You say news writers aren’t biased? Lemme show you otherwise. . . .
I’m not the most conservative on the “gay marriage” question by any means. I happen to think that, in our nation’s current context, which is decidedly NOT a Christian one, it some sense to give economic (and perhaps other) rights to homosexual couples. However, consider paragraph 2 of the article at this link:
‘Scuse me? Let’s try that again. Perhaps if you’d written it as I have it below, moderates and logicians wouldn’t be able to perpetuate (rightly!) the stereotype of liberal bias in the news media:
The cases, originating on opposite coasts, go to the heart of a question that has churned for two decades: whether states and the federal government have jurisdiction over the question of same-sex marriage.

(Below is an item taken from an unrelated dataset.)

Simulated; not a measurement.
{"formula": "YBiMg2O6", "space_group": "R3", "property": "band gap under pressure", "method": {"name": "r²SCAN, from cells of slightly less and more volume with the shape and atoms relaxed, at 0 K", "program": "dft", "known_error": "In our tests of r²SCAN on nine mostly stiff crystals without moments, the gap's dE/d ln V was on average 1.0 eV from the measured one and its dE/dP 7 meV per GPa, though a soft crystal's error per GPa can be many times that."}, "notes": ["The slopes leave out spin–orbit coupling, which can change them.", "The remaining notes are on the crystal's structure and ground state.", "The gap in r²SCAN is typically 20 to 30% too narrow, by our tests."], "caution": "Some of these results are doubtful; see the notes after them.", "values": {"gap_slope_with_pressure_meV_per_GPa": 17.1, "gap_slope_with_log_volume_eV": -2.23, "least_direct_gap_slope_with_log_volume_eV": null, "hydrostatic_bulk_modulus_GPa": 130}, "structure": {"cell": {"a": 5.406, "c": 14.452}, "sites": [["Y", "3a", 0, 0, 0], ["Bi", "3a", 0, 0, 0.4885], ["Mg", "3a", 0, 0, 0.2814], ["Mg", "3a", 0, 0, 0.7844], ["O", "9b", 0.0056, 0.3105, 0.884], ["O", "9b", 0.028, 0.635, 0.0545]], "relaxed_in": "r²SCAN", "starting_structure": "a calculated one from the Alexandria database"}, "ground_state": {"method": "r²SCAN", "program": "dft", "energy_above_hull_meV_per_atom": 25, "band_gap_eV": 2.36, "band_gap_with_spin_orbit_eV": 2.38, "magnetic_order": "none"}, "notes_on_the_results": {"notes": ["With 2% less and more volume (steps of 0.02 in ln V), and the shape and atoms relaxed, the pressure changes by +2.68 and −2.52 GPa, which is a bulk modulus of 130 GPa. Each 1% of volume changes a by 0.27% and c by 0.46%.", "The r²SCAN gap changes by +41 meV when squeezed and by −48 meV when stretched, so dE/d ln V is −2.23 eV and dE/dP is 17.1 meV per GPa.", "The least direct gap changes by +46 meV when squeezed and by −54 meV when stretched. Those make no single slope. The squeezed side alone gives a dE/d ln V of −2.29 eV and the stretched side −2.69, and neither counts as a result."]}, "run_times": {"this_property": ["r²SCAN relaxation in a fixed cell, 5 runs (10 atoms, 7×7×7 k-mesh): from 10 s (2 steps) to 16 s (5 steps) on 16 vCPUs (AMD EPYC), summing to 62 s.", "r²SCAN single point with band energies, 3 runs (10 atoms, 98 k-points): from 12 s to 13 s (both of those: bands at 54 k-points) on 4 vCPUs (AMD EPYC), summing to 38 s.", "Together these used 19 vCPU-minutes."]}}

You see, it really is a question, and will probably for many years be a question — whether two people of the same gender who profess to be a couple may be thought of as “married” in a given societal context. Being able to state such a question without prejudice would seem to be part and parcel of being a good journalist.
I am not intending to deal with God-based morality here. I’m merely acknowledging that, absent theocracy, it is practically up to a culture or government to decide a question such as the gay-marriage one. I may or may not like the conclusions of the human government, but simply by allowing this question, stating it without prejudice, I do not tip the scale toward one side or the other. On the other hand, if I accuse an entity of “refus[ing] to recognize same-sex marriage,” I clearly align myself with those who presume the validity of same-sex marriage, when such is not a foregone conclusion.
The above is just one paltry evidence of recurring bias in the news media … and is just one reason I don’t often watch or listen to the news.